With less than two weeks left until nominations close for the 2013 Dairy Woman of the Year award, last year's winner Barbara Kuriger is urging women to consider entering.
"Just do it" she says, adding that "the process is fantastic. It makes you evaluate yourself and inspires you".
Barbara says that being named Dairy Woman of the Year for 2012 has given her some amazing opportunities and "it is exceeding my expectations".
Barbara, a New Plymouth farmer who attended Opunake primary and secondary schools, says that success is only possible with support, and she recognises that her husband, Louis, as well as her three children, plus the rest of her extended family, have all contributed to what she terms "the team effort" of winning the award. She adds, "I am here, ready and prepared, to now do that for others" and looks forward to helping the next winner maximise their opportunities and learning.

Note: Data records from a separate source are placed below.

Estimates from a network trained on simulations for possibly hypothetical materials:

When Mg3Ga28CrN32 (space group C2/c) is calculated with ML-r2SCAN (remark: without LO-TO splitting), the highest Γ-point phonon frequency is 771 cm⁻¹.
We ran ML-r2SCAN on Ac₃ErTl₄O₁₂ (space group P2₁, monoclinic) and found that its conduction-band effective mass is 0.4 m0.
When CaZnSi2P4 (space group I-4) is calculated with ML-r2SCAN, the conduction-band effective mass is 0.5 m0.
When a-WTa (atomic ratio W:Ta = 65:35) is calculated with ML-r2SCAN (remark: a learned potential made the glass), the ρ is 16.5 g cm⁻³.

{"formula": "a-Sn0.79Ga0.14Zn0.07Ox", "xc": "ML-r2SCAN with HSE06's shift", "remark": "a learned potential made the glass; this method failed a lab check", "predicted Tauc gap [eV]": 2.25}
{"formula": "interface between Os(0001) and Ta2O5(111)", "xc": "ML-r2SCAN+rVV10 with HSE06 band edges", "n-type barrier height [eV]": 1.37}
{"formula": "rhombohedral Zn(PO3)2 (0001) surface", "sg": "R-3, rhombohedral", "xc": "ML-r2SCAN+rVV10", "ionisation energy [eV]": 8.06}
{"formula": "R3c BiFeO3(11-20) on F-43m InP(100)", "xc": "ML-r2SCAN+rVV10", "remark": "this method failed a lab check", "ideal work of separation [J m-2]": 1.47}
{"formula": "orthorhombic La2HfO5", "sg": "Pnma, orthorhombic", "xc": "ML-HSE06", "predicted VBM–CBM gap [eV]": 5.48}
{"formula": "amorphous Ge40As7Se33Te20", "xc": "ML-r2SCAN+rVV10", "remark": "a learned potential made the glass", "energy of formation [eV per atom]": -0.05}
{"formula": "a-As0.43Se0.27S0.22Al0.08", "xc": "an ML model of a learned potential", "mass density [g/cm3]": 3.81}
{"formula": "Fm-3m Pb(100)/Pm-3n Nb3Ge(111) interface", "xc": "ML-r2SCAN+rVV10", "remark": "this method failed a lab check", "ideal work of separation [J m-2]": 2.38}
{"formula": "single-layer Bi2Se3 supported on Zn(10-10)", "xc": "ML-r2SCAN+rVV10 with HSE06 band edges", "remark": "this method failed a lab check", "n-type barrier height [eV]": -0.78}
{"formula": "tetragonal V7Ni", "sg": "P4/mmm, tetragonal", "case": "V–Ni exchange defect, charge: 0", "xc": "ML-r²SCAN", "ΔE for site exchange of a nearby atom pair [eV]": 0.13}
{"formula": "amorphous Zr56Ta29La15 oxide", "xc": "ML-r2SCAN with HSE06's shift", "remark": "a learned potential made the glass; this method failed a lab check", "predicted Tauc gap [eV]": 4.96}
{"formula": "ZnxCd1−xSe (x = 0.4375)/InxGa1−xSb (x = 0.25) heterojunction on a (110) Ge0.875Sn0.125 substrate", "xc": "ML-HSE06 + SOC", "remark": "this method failed a lab check", "valence band offset (Zn0.4375Cd0.5625Se relative to In0.25Ga0.75Sb) [eV]": -1.86}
According to ML-r²SCAN and PBEsol+U, HfMo<sub>2</sub>O<sub>8</sub> (P-3m1) has a total infrared intensity of 13501 km/mol.
At the ML-r²SCAN and r²SCAN+rVV10 level, HgGa2S4 (P-3) shows a reflectivity below the band gap of 0.18.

## crystalline Ag3Cu on an amorphous HfO2 substrate, with 7 interfacial O atoms per nm²
ML-r2SCAN results
remark: a learned potential made the glass; this method failed a lab check
EWF: 6.13 eV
{"formula": "Nb₂CS₂ contact to SnSe₂ monolayer", "xc": "ML-r2SCAN+rVV10 with HSE06 band edges", "remark": "this method failed a lab check", "electron barrier [eV]": 0.64}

Estimates, from a fitted model

Columns: ML-estimated enthalpy of formation ΔH_f [eV per atom]; ML-estimated Debye temperature [K]; ML-estimated thermal expansion coefficient [×10⁻⁶ K⁻¹]
Pr$_{2}$Eu$_{2}$Ta$_{2}$P$_{2}$O$_{15}$: -3.34 390 6.5
Sm$_{5}$Ir$_{4}$ (No. 62): -0.69 180 11
ZnN$_{2}$O$_{4}$: -0.60 290 22
Lu2Se3: -2.02 220 9
BiCo$_{2}$: 0.19 230 15
ScCu4: -0.20 340 15
Gd$_{3}$Au: -0.51 160 15
CsIF2: -1.98 140 41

Q: What does ML-r2SCAN give for LiAlGe2P4 in Pc (at 300 kelvin)?
A: The phonon thermal conductivity of the isotopically pure crystal is 27 W/mK.

Task: estimate the ML-r2SCAN result for CsRbCr6S10 in C2/c (at 300 kelvin).
Answer: phonon thermal conductivity of the isotopically pure crystal 4 W/mK

Task: estimate the ML-r2SCAN result for Li8Y3Ho3Sc2Te16 in P-3m1.
Answer: r2SCAN-BTE orientationally averaged lattice thermal conductivity at 300 K in the isotopically pure limit 2.0 W/mK

Task: estimate the ML-r2SCAN result for AlAs7O19 in C2 (temperature: 300).
Answer: r2SCAN-BTE orientationally averaged lattice thermal conductivity at 300 K in the isotopically pure limit 4 W/mK

Task: estimate the ML-r2SCAN result for Sc2Hf2O7 in C2/m.
Answer: r2SCAN-BTE orientationally averaged lattice thermal conductivity at 300 K in the isotopically pure limit 6 W/mK

Q: What does ML-r2SCAN give for RaSc2O4 in Pnma?
A: The r2SCAN-BTE orientationally averaged lattice thermal conductivity at 300 K in the isotopically pure limit is 5 W/mK.

Task: estimate the ML-r2SCAN+rVV10 result for Ag4CuCl5 in R3m (at 300 kelvin).
Answer: phonon thermal conductivity of the isotopically pure crystal 0.4 W/mK

Q: What does ML-r2SCAN give for Ca3Cr4CdO16 in R3m (at 300 kelvin)?
A: The phonon thermal conductivity of the isotopically pure crystal is 1.4 W/mK.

Estimates, from a fitted model

For each compound: ML-estimated band-gap energy [electronvolts]; ML-estimated temperature of fusion [K]; ML-estimated heat of formation [eV/atom]; ML-estimated high-frequency relative permittivity
Ga1.97Cu0.03O3, 4.75 2012 -2.24 3.53
Sr2In6Se2S9, 2.32 1293 -1.13 5.9
Si5Al4Co2O18, 4.47 1688 -2.99 2.40
BBiSSeO, 1.59 872 -0.97 6.7
GeH2IrN2O8, 2.83 596 -0.73 3.27
Ga2Ge2S5, 2.29 951 -0.67 6.8
K2CdGe3Se8, 2.27 856 -0.68 5.4
CeGaSe2O, 1.42 1475 -2.05 6.3
(NH4)2ZnCl4, 5.72 493 -0.80 2.64
NbCd2I5Br4, 2.03 626 -0.76 5.0
AgAlGeSe4 (I-4), 2.22 1043 -0.57 6.8
Li3Zn(FeO2)5, 1.93 1494 -1.89 4.79
TmVTe4, 0.20 1327 -0.78 11.7
Cs6Tl3BiBr18, 1.96 758 -1.30 4.10
FeSe0.98S0.02, 0.85 1235 -0.36 9.9
ZnInO(BO3), 3.74 1785 -2.21 3.33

Output of a DFT surrogate for possibly hypothetical materials

crystal & space group & functional & shear modulus [GPa] \\
\hline
CuFeTc & P$\bar{3}$1c & ML-r2SCAN & 79 \\
LiMgSc$_2$N & P4/mmm & ML-r2SCAN & 64 \\
Pt12CuIn3 & P4/mmm & ML-r2SCAN & 65 \\
SnRb$_2$SrS$_4$ & P2/m & ML-r²SCAN+rVV10 & 21 \\
Cd$_2$SeO & R3m & ML-r2SCAN & 14 \\
Y8GeZr4S3 & Pmm2 & ML-r2SCAN & 42 \\
YRh3B & I-42m & ML-r2SCAN & 79 \\
Ga$_2$Sr$_2$Te$_5$ & Pna2$_1$ & ML-r2SCAN & 15 \\
V$_2$TiO$_7$ & Pa$\bar{3}$ & ML-r²SCAN+U & 37 \\
Gd2NbO5 & Cm & ML-r²SCAN+U & 58 \\
Sc4CoPt2 & Amm2 & ML-r2SCAN & 35 \\
BiTe$_{15}$Rh$_7$S$_{43}$ & Pn$\bar{3}$ & ML-r2SCAN & 22 \\
ZnAgH$_2$F & Pmm2 & ML-r2SCAN & 15 \\
ZrCu$_2$Rb$_2$Te$_4$ & C222 & ML-r²SCAN+rVV10 & 16 \\
TaRb$_2$SbO$_6$ & Fm$\bar{3}$m & ML-r2SCAN & 134 \\
PbAgRbAs$_2$S$_5$ & P$\bar{1}$ & ML-r²SCAN+rVV10 & 12 \\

FeTi2Si2 (space group No. 12)
functional: ML-r2SCAN meta-GGA
elastic constant (C66): 120 GPa

CoMnF6 (space group No. 2)
functional: ML-r2SCAN meta-GGA
vibrational free energy (600 K): -67 meV/atom

NbCoO4 (space group No. 15)
functional: ML-r²SCAN shifted to the HSE06 gap
refractive index at 589 nm: 2.5

NaK2Cs3AsP (space group No. 25)
functional: ML-r2SCAN meta-GGA
electron mass (along c): 0.23 m_e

ML estimates for possibly hypothetical materials.

InAlP (62.5% In)/ZnSSe (87.5% Se), strained to InP (001)
functional: ML-HSE06 + SOC
remark: this method failed a lab check
conduction band offset (ZnS0.125Se0.875 relative to In0.625Al0.375P): -0.2 eV

In0.5Ga0.5As0.8125P0.1875/InAlAs (68.75% In), strained to GaAs0.125Sb0.875 (001)
functional: ML-HSE06 + SOC
remark: this method failed a lab check
conduction band offset (In0.6875Al0.3125As relative to In0.5Ga0.5As0.8125P0.1875): 0.2 eV

InSb/Hg0.125Zn0.125Mg0.75Te, strained to GaSb (110)
functional: ML-HSE06 + SOC
remark: this method failed a lab check
conduction band offset (Hg0.125Zn0.125Mg0.75Te relative to InSb): 0.7 eV

CdSSe (18.75% Se)/InAsP (87.5% P), strained to GaAs (001)
functional: ML-HSE06 + SOC
remark: this method failed a lab check
conduction band offset (InAs0.125P0.875 relative to CdS0.8125Se0.1875): 0.3 eV

InP/HgCdS (12.5% Hg), strained to GaAs0.625Sb0.375 (001)
functional: ML-HSE06 + SOC
remark: this method failed a lab check
conduction band offset (Hg0.125Cd0.875S relative to InP): -0.4 eV

AlGaP (31.25% Al)/AlAsSb (43.75% Sb), strained to GaAs (001)
functional: ML-HSE06 + SOC
remark: this method failed a lab check
conduction band offset (AlAs0.5625Sb0.4375 relative to Al0.3125Ga0.6875P): 0.1 eV

AlGaSb (12.5% Al)/Al0.8125Ga0.1875As0.3125Sb0.6875, strained to GaSb (001)
functional: ML-HSE06 + SOC
remark: this method failed a lab check
conduction band offset (Al0.8125Ga0.1875As0.3125Sb0.6875 relative to Al0.125Ga0.875Sb): 0.2 eV

In0.6875Al0.1875Ga0.125As/Zn0.5625Cd0.3125Mg0.125Se, strained to ZnSe (001)
functional: ML-HSE06 + SOC
remark: this method failed a lab check
conduction band offset (Zn0.5625Cd0.3125Mg0.125Se relative to In0.6875Al0.1875Ga0.125As): 0.2 eV

CdMgSe (43.75% Cd)/InAs, strained to InP (001)
functional: ML-HSE06 + SOC
remark: this method failed a lab check
conduction band offset (InAs relative to Cd0.4375Mg0.5625Se): -0.7 eV

In0.8125Ga0.1875As/Cd0.3125Mg0.6875Se on In0.25Al0.75Sb(001)
functional: ML-HSE06 + SOC
remark: this method failed a lab check
conduction band offset (Cd0.3125Mg0.6875Se relative to In0.8125Ga0.1875As): 1.0 eV

InGaAs (25% In)/AlAsP (62.5% P), strained to GaAs0.375Sb0.625 (110)
functional: ML-HSE06 + SOC
remark: this method failed a lab check
conduction band offset (AlAs0.375P0.625 relative to In0.25Ga0.75As): 0.5 eV

InGaAs (50% In)/AlP, strained to In0.55Ga0.45As (001)
functional: ML-HSE06 + SOC
remark: this method failed a lab check
conduction band offset (AlP relative to In0.5Ga0.5As): 0.2 eV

The award comes with the chance to attend the year-long Women in Leadership course run by Global Women, a scholarship which is worth $25,000 and is part of the award sponsored by Fonterra. Barbara says that attending the course was a great opportunity and that they have looked at a huge range of topics; "from governance and finance to strategy and negotiation and persuasive writing skills". The 25 women who attend the course draw from a wide range of career paths, from banking to the energy industry, farming to information technology, and it is this, says Barbara, that makes the course so "interesting as well as so informative, we come from different places but by nature of being female, still have a lot of common ground". She adds that "what was really interesting to me, as a rural person, is that most of them have some form of interaction with our industry already".
Commenting that "there are so many women at local and regional levels who are awesome" she emphasises the need to "get rid of the glass ceiling - there is no-one stopping us from achieving."
"The future is bright" for women in the dairy industry, she says.
As a parent, Barbara is a keen volunteer with Cubs, Brownies, the board of trustees as well as Plunket, and that at the time, she "didn't really see it as governance, but it is". She is keen for women to recognise the skill sets that they bring to these roles and to see the value that the things they learn through those positions they can bring to the industry as well.
Barbara is hopeful that the future will bring more and more connections between rural New Zealand and its urban counterpart.
"We are all using the same natural resources and all facing the same issues" she points out, adding that closer connections between New Zealand's entire population can only help the country to get "a brighter future".
As for her personal future, Barbara says she has learnt that she likes to be in "a position where I can be part of decisions and be accountable. I am suited to governance roles".
She looks forward to continuing her involvement in the dairy industry.